For Indiana's favorite bleeding-heart columnist, the Indianapolis Star's Dan Carpenter, it probably doesn't get any better than this -- he gets to disparage the military, stick up for the poor, downtrodden homelesss and stick it to less-enlighted Hoosiers, all in the same column:
Welcome to the Crosshairs of America, where you're expected to welcome troops landing in your neighborhood while you're assumed to be terrorized by ragged men asking you for a quarter on a Downtown sidewalk.
The mayoral red carpet laid out to the Marine Corps to conduct war games in our inner city, coupled with the crackdown on the menace of panhandling, underscores a kind of caste mindset that has characterized local leadership since way beyond the duration of my memory.
[. . .]
Even given Mayor Greg Ballard's sentiments as a retired career Marine officer, it's remarkable, to say the least, that City Hall would seize on panhandlers as a public threat while not bothering to forewarn the public that their living space would be subjected to door-to-door assault exercises. Have the expressions "Leave them alone" and "Leave us alone," respectively, not occurred to anyone in the rarefied reaches where Super Bowl packages are put together?
What insufferable twaddle.
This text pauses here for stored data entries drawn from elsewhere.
Calculated properties

HSE gives Ti3Ga [Pm-3m] a calculated band gap of 0.00 eV.
MVS gives a thin (110)-oriented layer of MoRu2Al intermetallic (around 8 angstroms thick, outermost ruthenium swapped out for platinum) a density of states within about 0.2 eV of the Fermi level of 0.593 states/eV per atom.
HISS gives a (101) slab of Y3Ru2Zn intermetallic [#123] (film thickness 12.9 Å) (remark: doubtful: it includes the strain energy of another functional's geometry) a surface energy of 1.70 J/m².
SOGGA predicts that GdPd2Ga3 intermetallic [#191] has a magnetic moment of 1.17 μB per atom.
As measured, undoped ZnTa2O6 (Pbcn) has a band gap of 4.36 eV. r²SCAN predicts that C_O (site 1 of 2) in trirutile zinc tantalate (1 out of 24) has a calculated widest gap near the Fermi level of 1.055 eV and a calculated gap between filled and empty levels of 1.055 eV.
PET-OMAD-S (machine-learned potential) gives ordered Mg0.5Hg0.5Te0.25Se0.75 [#6] a shear modulus (Hill average) of 12.76 GPa, a Young's modulus (Hill average) of 34.93 GPa, a highest zone-centre vibration of the computed cell of 282.2 cm⁻¹, an energy of mixing from MgHgTe2 and MgHgSe2 in the Pmn21 structure of 24.75 meV/atom, a Poisson's ratio (Hill average) of 0.368 and a longitudinal speed of sound in a polycrystal of 3.241 km/s.
r²SCAN predicts that CaAs2 (calcium arsenide) [#62] has a lattice constant a of 6.955 Å, a lattice constant b of 3.776 Å, a lattice constant c of 10.58 Å, a density of 4.542 g/cm³, a mean distance to the nearest neighbour of 2.698 Å and a shortest distance between two atoms of 2.507 Å.
DFT-LDA predicts that a (001) slab of IrIn2O6 (iridium indium oxide) [#136] (film thickness 19.7 Å) (remark: doubtful: it includes the strain energy of another functional's geometry) has a surface energy of 1.95 J/m².
r²SCAN+rVV10 predicts that YPd5Si [P4/mmm] has a density of states within about 0.4 eV of the Fermi level of 0.161 states/eV per atom.
HSE gives Te_In in delafossite copper indium oxide (1 out of 7) a calculated widest gap near the Fermi level of 2.070 eV and a calculated gap between filled and empty levels of 0.000 eV.
HSE predicts that O_N (site 3 of 4) in Ga3N2P [#8] (1 out of 12) has a calculated widest gap near the Fermi level of 0.612 eV and a calculated gap between filled and empty levels of 0.000 eV.
r²SCAN+D3(BJ) gives a (11-20) slab of ordered Zr0.5Ti0.5B2 [#191] (film thickness 7.7 Å) a density of states within about 0.2 eV of the Fermi level of 0.400 states/eV per atom.
optB86b-vdW gives Sn_i⁰ in CdSnSe2 (cadmium tin selenide) [#2] (vs. pure elements, 24 atoms/cell) (remark: doubtful: it includes the strain energy of another functional's geometry) a formation energy of 2.34 eV.
DFT-LDA predicts that a (010) slab of Ca2AuGa intermetallic [#38] (film thickness 4.1 Å) (remark: doubtful) has a density of states within about 0.2 eV of the Fermi level of 0.681 states/eV per atom.
HSE gives the (11-20) surface of CaCdPH [P63mc] (4.2 Å film) an ionization energy of 5.10 eV.
MACE-MPA-0 (machine-learned potential) predicts that BeHgS2 [R3m] has a shear modulus (Hill average) of 24.32 GPa, a Young's modulus (Hill average) of 64.50 GPa, an elastic constant C11 of 85.16 GPa, an elastic constant C12 of 39.54 GPa, an elastic constant C13 of 45.01 GPa and an elastic constant C33 of 144.3 GPa.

DFT results

Formula & Symmetry & Functional & Result \\
\hline
Be₃S₃TeZn & R3m & PBEsol & elastic constant C13 38.14 GPa; elastic constant C33 157.2 GPa; elastic constant C44 41.68 GPa; Poisson's ratio (Hill average) 0.251; longitudinal speed of sound in a polycrystal 6.130 km/s; transverse speed of sound in a polycrystal 3.534 km/s \\
LiPZn & P6₃mc & PBEsol & elastic constant C13 24.54 GPa; elastic constant C33 135.9 GPa; elastic constant C44 47.42 GPa; Poisson's ratio (Hill average) 0.227; longitudinal speed of sound in a polycrystal 5.894 km/s; transverse speed of sound in a polycrystal 3.502 km/s \\
BeSeTe₂Zn₂ & P3m1 & PBEsol & elastic constant C13 33.04 GPa; elastic constant C33 116.3 GPa; elastic constant C44 25.45 GPa; Poisson's ratio (Hill average) 0.284; longitudinal speed of sound in a polycrystal 4.234 km/s; transverse speed of sound in a polycrystal 2.326 km/s \\
Al₄As₂GaSb₃ & I4̄m2 & r2SCAN & elastic constant C13 45.00 GPa; elastic constant C33 95.15 GPa; elastic constant C44 45.52 GPa; Poisson's ratio (Hill average) 0.254; Vickers hardness (empirical estimate) 5.498 GPa; longitudinal speed of sound in a polycrystal 5.069 km/s \\
Sr2CaSe3 & P-3m1 & PBEsol & elastic constant C13 32.08 GPa; elastic constant C33 78.39 GPa; elastic constant C44 38.88 GPa; Poisson's ratio (Hill average) 0.235; longitudinal speed of sound in a polycrystal 4.466 km/s; transverse speed of sound in a polycrystal 2.630 km/s \\
Al₂FeIr₂PtTi₂ & P4̄m2 & PBEsol & elastic constant C13 170.6 GPa; elastic constant C33 343.6 GPa; elastic constant C44 122.1 GPa; largest spin moment on one atom 0.188 μB; Poisson's ratio (Hill average) 0.285; longitudinal speed of sound in a polycrystal 5.689 km/s \\
CdCsI₆Sc & P312 & HSE06 & elastic constant C13 6.77 GPa; elastic constant C33 10.28 GPa; elastic constant C44 3.50 GPa; Poisson's ratio (Hill average) 0.326; longitudinal speed of sound in a polycrystal 1.970 km/s; transverse speed of sound in a polycrystal 1.000 km/s \\
Fe4Ag5 & I4/mmm & PBEsol & elastic constant C13 119.9 GPa; elastic constant C33 163.1 GPa; elastic constant C44 70.23 GPa; largest spin moment on one atom 2.579 μB; Poisson's ratio (Hill average) 0.348; longitudinal speed of sound in a polycrystal 4.441 km/s \\
GePtTi & P6̄m2 & PBEsol & elastic constant C13 104.0 GPa; elastic constant C33 254.4 GPa; elastic constant C44 71.63 GPa; Drude plasma energy (mean over directions) 2.755 eV; Drude plasma energy (in the basal plane) 2.465 eV; Drude plasma energy (along c) 3.258 eV \\
BaSrSe2O8 & R-3 & HSE06 & elastic constant C13 30.01 GPa; elastic constant C33 45.02 GPa; elastic constant C44 28.34 GPa; Poisson's ratio (Hill average) 0.308; longitudinal speed of sound in a polycrystal 3.809 km/s; transverse speed of sound in a polycrystal 2.008 km/s \\
NaSbTe₂ & R3m & PBEsol & elastic constant C13 18.66 GPa; elastic constant C33 52.67 GPa; elastic constant C44 10.37 GPa; Poisson's ratio (Hill average) 0.305; longitudinal speed of sound in a polycrystal 3.082 km/s; transverse speed of sound in a polycrystal 1.634 km/s \\
KTlO & R-3m & LDA & elastic constant C13 21.90 GPa; elastic constant C33 25.20 GPa; elastic constant C44 15.04 GPa; Poisson's ratio (Hill average) 0.363 \\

Simulation summary

In experiments on bulk Al2S3 (P61), the band gap is 4.1 eV. We ran DFT-HSE06 on the (10-10) surface of Al2S3 (space group R-3c) (5.2 Å film) and found that its calculated VBM–CBM gap is 4.0 eV.
When Sc2TaNbO8 (space group Immm) is calculated with revPBE, the calculated VBM–CBM gap is 2.4 eV.
We ran revTPSS on RhTaO4 (space group I4_1md) and found that its calculated VBM–CBM gap is 1.1 eV.
In the lab, bulk Ti2O3 (corundum, R-3c) shows a band gap of 0.2 eV (298 K). We ran DFT-PBE on the (100) surface plane of Th2S3-type Ti2O3 (space group Pnma) (3.9 Å thick film) and found that its calculated VBM–CBM gap is 0.5 eV.
We ran WC on Zr5CN4 (space group C2/m) and found that its calculated VBM–CBM gap is 0.0 eV.
When the (010) surface plane of Ga3P2As (space group Imm2) (5.8 Å thick film) is calculated with HSE06@PBE, the calculated VBM–CBM gap is 0.7 eV.
We ran PBE+D3(BJ) on As2Sb2SeS2Te3 (space group P-1) and found that its calculated VBM–CBM gap is 0.2 eV.
We ran DFT (LDA) on Pb3Sn2GeP6 (space group P31m) and found that its calculated VBM–CBM gap is 0.5 eV.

Computed values

| formula | symmetry | case | theory | remark | result |
|---|---|---|---|---|---|
| H-terminated Si0.5Ge0.5(100)-(2×1) with one H per dimer atom | - | etch step (*Ge)(*Si)Si(OH)2 + H2O(g) → (*Ge)Si(OH)3 + *SiH (H2O breaking the Si-Si back bond; once the site has reacted with 1 H2O), at the Si that starts bonded to O at 1.64, O at 1.65, Si at 2.36 and Ge at 2.41 Å, whose 2.36 Å bond breaks, 1.22 nm² cell | r2SCAN+rVV10 | its k-points omit Γ, so the gap may be too wide; one random arrangement of the alloy | calculated initial thin-slab band gap including surface states 1.71 eV; calculated thin-slab bandgap (transition state, surface states included) 1.39 eV; calculated thin-slab energy gap with the products still on the surface, taking surface states into account 1.80 eV |
| monoclinic zirconia | P21/c, no. 14 | nitrogen interstitial, C1 geometry, q = +2 | HSE06 at r2SCAN's lattice | - | interatomic distance d_N–O from the defect N, averaged over 2 adjacent O atoms 1.348 Å |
Computed values

β-Si3N4 in P63/m, O on N's site next to a vacancy of Si, charge -3, on the N site with 3 Si at 1.73 Å, atom: N with 2 Si at 1.61 to 1.62 Å, 1.9 Å from the defect by HSE06 ΔSCF on r2SCAN geometries (remark: such values missed their lab check) => N 1s XPS chemical shift vs. the equivalent site in the defect-free crystal -4.17 eV, N 1s core-level shift with respect to the site-averaged pristine bulk value -4.07 eV
pentatitanium trisilicide in P6₃/mcm, Au replacing Ti, the lowest of the inequivalent sites, rich limits set by the pure elements or spontaneous vacancies, ignoring other compounds by RPBE on r2SCAN geometries (remark: not checked against measurements) => E_sol(Au), Ti-rich, μ_Au = E_bulk(Au) 1.27 eV, E_sol(Au), Si-rich, μ_Au = E_bulk(Au) 0.07 eV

First-principles data

Formula & Space group & Case & Theory & Remark & WF [eV] & expt. \\
\hline
bct In & - & (001) face, thickness t = 11.3 Å & r2SCAN meta-GGA & - & 4.10 & In (I4/mmm): work function 4.1 eV (approximate) \\
TiGeSi & - & (010) film, about 9 Å thick (on the ordered crystal's own axes), with Pd for the outermost Ge & r2SCAN meta-GGA & - & 4.29 & - \\
monoclinic PtCuAl$_2$ & P2$_1$, monoclinic & (001) face, thickness t = 4.8 Å & AM05 & - & 4.46 & - \\
orthorhombic Ti$_3$MoN$_2$ & Imm2, orthorhombic & (010) face, thickness t = 4.2 Å & DFT (PBEsol) & - & 3.35 & - \\
3R-NbS$_2$ & - & 2D form, 3 layers thick & optB88-vdW & doubtful: the result may have an error that comes from the set-up or the analysis & 6.34 & - \\
tetragonal NiAg$_2$Al$_3$ & P4/mmm, tetragonal & (110) face, thickness t = 8.4 Å & DFT (PBE) & - & 4.56 & - \\
monoclinic VSnSe$_4$ & P2/m, monoclinic & 2D form, 2 layers thick & DFT-LDA & - & 5.74 & - \\
trigonal PtCuSn$_2$ & P$\bar{3}$m1, trigonal & (10$\bar{1}$0) face, thickness t = 14.1 Å & RPBE & - & 4.15 & - \\
PdNb2S6 & C2/m & sheet, 1 layer & vdW-DF-cx & - & 5.71 & - \\
monoclinic Sn$_2$Si$_2$Ge$_3$C & Cm, monoclinic & (010) face, thickness t = 7.8 Å & r2SCAN meta-GGA & - & 4.41 & - \\
rhombohedral HfZrCN & R3m, rhombohedral & (11$\bar{2}$0) face, thickness t = 4.9 Å & DFT (PBEsol) & - & 3.45 & - \\
cubic Cu & Fm$\bar{3}$m, cubic & (001) face, thickness t = 7.3 Å & DFT (PBE) & - & 4.47 & work function 4.6 eV (single crystal, (001) face) \\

compound, space group, functional, remark, transverse sound velocity vt of the polycrystalline aggregate [km s⁻¹], Debye temperature (elastic) [K]
Zr2MnIn, P4/mmm, DFT (r2SCAN), -, 2.472, 308.8
AgSn2Sb, Imma, PET-MAD-S 1.6 (machine-learned potential), -, 1.509, 170.2
EuMgAl3, I-4m2, DFT-PBEsol, -, 3.166, 373.3
LaGe, Cmcm, DFT-PBEsol, -, 2.406, 268.8
WMoCo, Imm2, DFT-PBEsol, -, 1.883, 264.7
CsTlAg2Br4, I222, DFT-PBEsol, -, 0.786, 81.32
LuSiO, R-3m, DFT-PBEsol, -, 3.079, 403.9
V2FeIr9, P4/mmm, DFT (r2SCAN), not the ground state, 3.329, 457.8
KAlTe2, I4/mcm, hybrid DFT (HSE06), -, 1.718, 177.1
AuCu2GeTe4, Ama2, SevenNet-0 (machine-learned potential), -, 1.028, 114.3
AlB4N5, I-4, DFT-PBEsol, -, 8.777, 1529
NaLi2AgI4, Aem2, PET-MAD-S 1.6+D3(BJ) (machine-learned potential), -, 0.843, 87.47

First-principles data

gaseous SbBr2⁻, triplet, anion of: antimony dibromide
functional: ωB97X-D3(BJ)
remark: a ground state's spin is unsure
Sb-Br distance (center to ligand): 2.753 Å
Br-Sb-Br angle: 180 degrees

gaseous SbBr3⁺, doublet, cation of: antimony tribromide
functional: ωB97X-D3(BJ)
Sb-Br distance (center to ligand): 2.398 Å
Br-Sb-Br angle: 108 degrees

Dan's probably rooting for the ACLU, which is going to court to accuse the city of being mean to the beggars:
But the American Civil Liberties Union of Indiana said officers are overstepping their bounds, prompting an increase in complaints by the homeless since Ballard announced his initiative in late March. The lawsuit alleges officers told two of the men to move on even though they were soliciting lawfully; some were forced to show identification several times and wait while the officers checked their records.
"You and I are allowed to walk down the street without the government forcing us to show who we are," ACLU Legal Director Ken Falk said, adding that two of the men weren't soliciting donations.
Police can go too far. We shouldn't want a return of selectively enforced laws such as those against vagrancy, and we should be concerned about people being stopped and harassed just because they look poor. But the problem is that it's gone too far the other way. The ACLU suit seeks class-action status, which I take as a serious effort to let the bums be as annoying as they want to be.